Gregory IX. was quite content thus to close the war which Innocent had commenced twenty years before. Already, in March, 1228, he wrote to Louis IX., urging him to make peace according to the judgment of the legate, Cardinal Romano, who had full powers in the premises, and it was in the name of the legate that the first overtures were made to Raymond through the Abbot of Grandselve. That the marriage was the pivot upon which from the beginning the negotiations turned is shown by another letter of June 25, authorizing Romano to dispense with the impediment of consanguinity if the union between Jeanne and one of the king’s brothers would lead to peace. Another epistle of October 21, announcing to all the prelates of France that he had renewed the indulgences for a crusade against the Albigenses, would seem to show that the terms offered to Raymond were hard of acceptance, and that renewed pressure on him was necessary. This was enforced by extensive devastations in his territories, and in December, 1228, he gave the abbot full power to assent to whatever might be agreed upon by Thibaut of Champagne, who acted as mediator for him. A conference was held at Meaux, where we find the consuls of Toulouse also represented, and preliminaries were signed in January, 1229. Finally, on Holy Thursday, April 12, 1229, the long war came to an end. Before the portal of Nôtre Dame de Paris Raymond humbly approached the legate and begged for reconciliation to the Church; barefooted and in his shirt he was conducted to the altar as a penitent, received absolution in the presence of the dignitaries of Church and State, and his followers were relieved from excommunication. After this he constituted himself a prisoner in the Louvre until his daughter and five of his castles should be in the hands of the king, and five hundred toises of the walls of Toulouse should be demolished.[180]

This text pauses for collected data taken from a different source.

Computed values

Calculations on a H interstitial in Si-I (charge 0, spin 1/2, about D3d symmetry, nucleus: Si with 4 Si at 2.34 to 2.36 Å, 3.55 Å from the atom with the most spin, mean of 6 alike) with DD-PBE0 on HSE06 geometries (remark: this charge is never the stable one; probably depends on the cell's size) yield an atomic spin population (Voronoi partitioning) of 0.014 electrons.
Calculations on one Nb atom on free-standing monolayer 1H-TaS2 with O in place of one S of the upper face with RPBE on rev-vdW-DF2 geometries (remark: the same calculation in r2SCAN+rVV10 missed its lab check) yield an adsorption energy at the most stable site, relative to the isolated atom (positive = bound) of 6.16 eV, an energy at the penetration transition state, referenced to the free atom of -3.10 eV, an energy at the most stable site relative to an adatom on the pristine sheet of -0.35 eV and a transition-state energy of through-layer migration, adatom on the pristine layer as reference of 2.72 eV.
With r²SCAN+rVV10//rev-vdW-DF2, we obtain for Al(CH$_{3}$)Cl$_{2}$ adsorbed on the Ru(0001) surface (remark: the same calculation in rev-vdW-DF2 missed its lab check on binding energies; a bond is so stretched that an adsorbate may be little more than its pieces; some starts fell apart, so it may be short-lived) a free energy of adsorption with harmonic vibrational contributions at 200 °C and 10 Pa of -1.53 eV, a free energy of adsorption with harmonic vibrational contributions at 300 °C and 10 Pa of -1.27 eV and a free energy of adsorption with harmonic vibrational contributions at 400 °C and 10 Pa of -1.02 eV.
With rev-vdW-DF2, we obtain for (CH$_{3}$)$_{3}$CN on the Si-precovered (16.9 atoms nm⁻²), Si-terminated tetragonal MoSi$_{2}$(112) surface (1.24 nm² cell) (remark: this method missed its lab check on clean surfaces; the surface itself rearranges; the layer rearranges into a lower form than its reference) a formation energy referenced to gas-phase CH$_{4}$, NH$_{3}$ and H$_{2}$ of 1.40 eV and a weakening of adsorption relative to the clean surface (positive if weaker) of -0.30 eV.
With r²SCAN-D4//ωB97X-D3(BJ), we obtain for the BBr$_{2}$(thf)⁻/BBr$_{3}$(thf) DEA channel (gas phase, Br atom loss, product anion as loosely associated fragments) (thf: tetrahydrofuran) (remark: not checked against measurements) a thermochemical reaction threshold ΔE(0 K) of 3.18 eV.
Calculations on a Zn atom (bonded to 4 O; 3.45 Å from the defect) at an O vacancy (charge 0; the missing O was bonded to 1 In, 1 Ga and 1 Zn; nearest metals In at 1.1 Å, Zn at 1.8 Å, Ga at 2.9 Å, Zn at 3.1 Å and Zn at 3.3 Å) in a-InGaZnO (In:Ga:Zn = 1:1:4) with r²SCAN (remark: not checked against measurements; a learned potential made the glass; with the core hole its sign may differ) yield an initial-state ΔBE(Zn 1s) vs. the Zn mean in the defect-free film of 0.32 eV and a change in the atom's initial-state Zn 1s binding energy on introducing the defect of 0.20 eV.
With r²SCAN, we obtain for Rh on Ti's site at the top of the slip by 1/3[-12-10] on (10-10) in Ti (P63/mmc) (remark: not checked against measurements; this method probably overstates the magnetism) an E$_{seg}$ at the site nearest the fault plane, negative for binding of -0.356 eV and an E$_{seg}$ at the most stable site near the fault, negative for binding of -0.564 eV.
Calculations on the P + Lu system (two neutral atoms in free space) (lowest electronic state found, head-on collision, by centre-of-mass energy) with scalar-relativistic Hartree-Fock (remark: not checked against measurements) yield a distance of closest approach at 1 eV of 1.965 angstrom, a distance of closest approach at 3 eV of 1.843 angstrom, a distance of closest approach at 10 eV of 1.610 angstrom, a distance of closest approach at 30 eV of 1.337 angstrom, a distance of closest approach at 100 eV of 1.050 angstrom and a distance of closest approach at 300 eV of 0.801 angstrom.
With HSE06 on r²SCAN+rVV10 geometries, we obtain for antipolar orthorhombic (Pbca) HfO2 with Ce on 6.25% of the cation sites, with the dopants filling adjacent cation planes in turn, normal to the polar phase's c axis (stress-free, Hf30Ce2O64 cell) (remark: not checked against measurements) an E$_{HOMO}$ − E$_{HOMO}$(polar Pca2_1 phase), anion-aligned of -0.12 eV and a ΔE$_{C}$ relative to the polar Pca21 phase (aligned at the anions) of -0.03 eV.
With PBEsol + Landauer transport, we obtain for H solute at the Σ19(116)[1$\bar{1}$0] symmetric tilt GB in bcc Mo (interstitial, 3.27 solute atoms per nm²) (remark: the same calculation in r2SCAN missed its lab check on pure metals' clean boundaries; may not be converged) an impurity-induced excess boundary resistance (resistance × area) of -0.030 fΩ m², an ASR (area-specific resistance) of 0.790 fΩ m², an average reflection probability R of 50.2 % and a ballistic Landauer conductance per unit area of 0.6352 ×10¹⁵ S/m².
With scalar-relativistic ωB97M-V, we obtain for the Cl + Ir system (two neutral atoms in free space) (lowest electronic state found, head-on collision, by centre-of-mass energy) (remark: not checked against measurements; lacks spin-orbit coupling, which matters here) a distance of closest approach at 1 eV of 1.681 angstrom, a distance of closest approach at 3 eV of 1.619 angstrom, a distance of closest approach at 10 eV of 1.483 angstrom, a distance of closest approach at 30 eV of 1.296 angstrom and a distance of closest approach at 100 eV of 1.055 angstrom.
Calculations on a freestanding 1.7-nm-thick (001)-oriented thin film of TiSi$_{2}$ (#70) (with a the shortest axis and c the longest, 8 atomic layers, 300 K, current along [1-10]) with PBEsol on rescaled r²SCAN geometries (remark: not checked against measurements) yield a ballistic conductance normalised to width of 10.2 G₀/nm, a Sharvin conductance per unit area of 0.467 ×10¹⁵ S/m², a Sharvin conductance per unit area relative to the bulk value of 0.748 and a σ/σ$_{bulk}$ in the constant relaxation time approximation with τ = τ$_{bulk}$ of 0.492.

Computed values

When ScTaN<sub>2</sub> (P6<sub>3</sub>/mmc) is calculated with DFT (r2SCAN), the ρ<sub>calc</sub> is 9.84 g/cm³, the ΔE vs. competing phases is -77 meV/atom, the cohesive energy E<sub>c</sub> is 7.23 eV/atom and the Fermi-level density of states is 0.01 per eV per atom.

When BaMoO4 (I41/a) is measured, the optical gap is 4.3 eV (scheelite, powder, solid-state synthesis at 900 C, crystallite size 154 nm, UV-Vis absorption). We ran hybrid DFT (HSE06) on tetragonal barium molybdate and found that its calculated electronic band gap is 5.59 eV.

We ran r²SCAN+rVV10 on Pr<sub>6</sub>P<sub>5</sub> (C2/m) (remark: 4f moments left out; the magnetic order is undecided) and found that its maximum atomic magnetic moment μ<sub>max</sub> is 0.03 μ_B, its μ_0M_s is 0.04 T and its magnitude of the spin polarisation of the Fermi-level density of states is 24 %.

When a (111)-oriented surface of GdInO<sub>3</sub> (gadolinium indate) (Ibca) is calculated with DFT (r2SCAN), the surface energy σ is 0.89 J/m².

We ran DFT (r2SCAN) on the (110) surface of Cd3ZnS4 (P-43m) (remark: on (110), nearest to Cd and S) and found that its E<sub>a</sub>(H<sub>2</sub>(g) dissociative adsorption, r2SCAN) is 0.14 eV, its activation barrier E<sub>a</sub> for H<sub>2</sub>(ads) dissociation calculated with the r2SCAN functional is 0.27 eV and its r2SCAN saddle-point energy for H<sub>2</sub> dissociation is 0.14 eV.

We ran r²SCAN+rVV10 on a (001)-oriented surface of Zr<sub>4</sub>GaP (P4/mcc) and found that its surface energy σ is 2.15 J/m².

When Ca2PbAlF9 (P-1) is measured, the volume is 13.34 Å³/atom (diffraction). We ran DFT (r2SCAN) on Ca<sub>2</sub>PbAlF<sub>9</sub> (P-1) and found that its mean atomic volume is 13.2 Å3/atom.

Measurements on NaAlSe2 (C2/c) find a volume of 24.88 Å³/atom (diffraction). When NaAlSe<sub>2</sub> (I4/mcm) is calculated with r²SCAN+rVV10, the mean atomic volume is 22.5 Å3/atom.

When MgZr<sub>2</sub>O<sub>5</sub> (Cmcm) is calculated with hybrid DFT (HSE06), the HSE06 conduction-band complexity factor is 1.5, the HSE06 electron effective mass along the lightest direction is 0.77 m_0, the maximum eigenvalue of the electron effective mass tensor at the HSE06 level is 3.85 m_0, the minimum vertical separation between the two lowest conduction bands near the CBM (HSE06) is 0.00 eV, the assured electron complexity factor (HSE06) is 1.5 and the assured m*<sub>DOS</sub>,e (HSE06) is 2.14 m_0.

We ran hybrid DFT (HSE06) on BiIn<sub>17</sub>Al<sub>6</sub>O<sub>36</sub> (P1) and found that its calculated electronic band gap is 2.37 eV.

We ran r²SCAN+rVV10 on shandite-type Ni<sub>3</sub>In<sub>2</sub>Se<sub>2</sub> and found that its G is 37 GPa and its Young's modulus is 98 GPa.

We ran DFT (r2SCAN) on LaVO<sub>4</sub> (lanthanum vanadate) (I4<sub>1</sub>/a) and found that its crystal elongation from the Wulff construction is 1, its ECS flatness is 1.2, its percentage area of the main crystallographic form in the equilibrium habit is 46 %, its area-averaged γ of the equilibrium crystal shape (ECS) is 0.84 J/m², its formation energy of a 5-nanometer particle is -3.178 eV/atom and its sphericity of the Wulff shape is 0.936.

We ran HSE06 with spin-orbit coupling on CdBe4Te5 (I-4) and found that its overall single-axis fraction of the VBM spin texture (HSE06) is 53 %, its HSE06 spin-splitting energy ΔE at the CBM is 0.000 meV, its linear spin-splitting coefficient at the conduction band minimum (HSE06) is 0.02 eV Å, its proportion of Rashba-type spin texture at the CB edge calculated with HSE06 is 0.00 %, its valley splitting energy at the top of the valence band with the HSE06 hybrid functional is 0.000 meV and its difference between the minimum direct gap and the fundamental gap (HSE06+SOC) is 0.82 eV.

When a neutral missing O atom (VO) in K<sub>4</sub>UO<sub>5</sub> (P-1) is calculated with DFT (r2SCAN), the total magnetic moment change ΔM upon vacancy formation is 1.99 μ_B.

When a (010)-oriented surface of Cu<sub>2</sub>VO<sub>3</sub>(AsO<sub>4</sub>) (Cm) is calculated with r²SCAN+U+rVV10, the surface energy σ is 1.03 J/m².

When CdSbP (C2) is calculated with hybrid DFT (HSE06), the calculated smallest valence-to-conduction band separation at the same k-point is 1.35 eV and the calculated fundamental gap including spin–orbit effects is 0.70 eV.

The terms to which he had agreed were hard and humiliating. In the royal proclamation of the treaty, he is represented as acting at the command of the legate, and humbly praying Church and king for mercy and not for justice. He swore to persecute heresy with his whole strength, including heretics and believers, their protectors and receivers, and not sparing his nearest kindred, friends, and vassals. On all these speedy punishment was to be inflicted, and an inquisition for their detection was to be instituted in such form as the legate might dictate, while in its aid Raymond agreed to offer the large reward of two marks per head for every manifest (“perfected”) heretic captured during two years, and one mark forever thereafter. As for other heretics, believers, receivers, and defenders, he agreed to do whatever the legate or pope should command. His baillis, or local officers, moreover, were to be good Catholics, free of all suspicion. He was to defend the Church and all its members and privileges; to enforce its censures by seizing the property of all who should remain for a year under excommunication; to restore all church lands and lands of ecclesiastics occupied since the commencement of the troubles, and to pay as damages for personal property taken the sum of ten thousand silver marks; to enforce for the future the payment of tithes, and, as a special fine, to pay five thousand marks to five religious houses named, besides six thousand marks to be expended in fortifying certain strongholds to be held by the king as security for the Church, and between three thousand and four thousand marks to support for ten years at Toulouse two masters in theology, two decretalists, and six masters in grammar and the liberal arts. Moreover, as penance, he agreed to assume the cross immediately on receiving absolution, and to proceed within two years to Palestine, to serve there for five years—a penance which he never performed, though repeatedly summoned to do so, until in 1247 he made preparations for a departure which was arrested by death. An oath was further to be administered to his people, renewable every five years, binding them to make active war upon all heretics, their believers, receivers, and fautors, and to help the Church and king in subduing heresy.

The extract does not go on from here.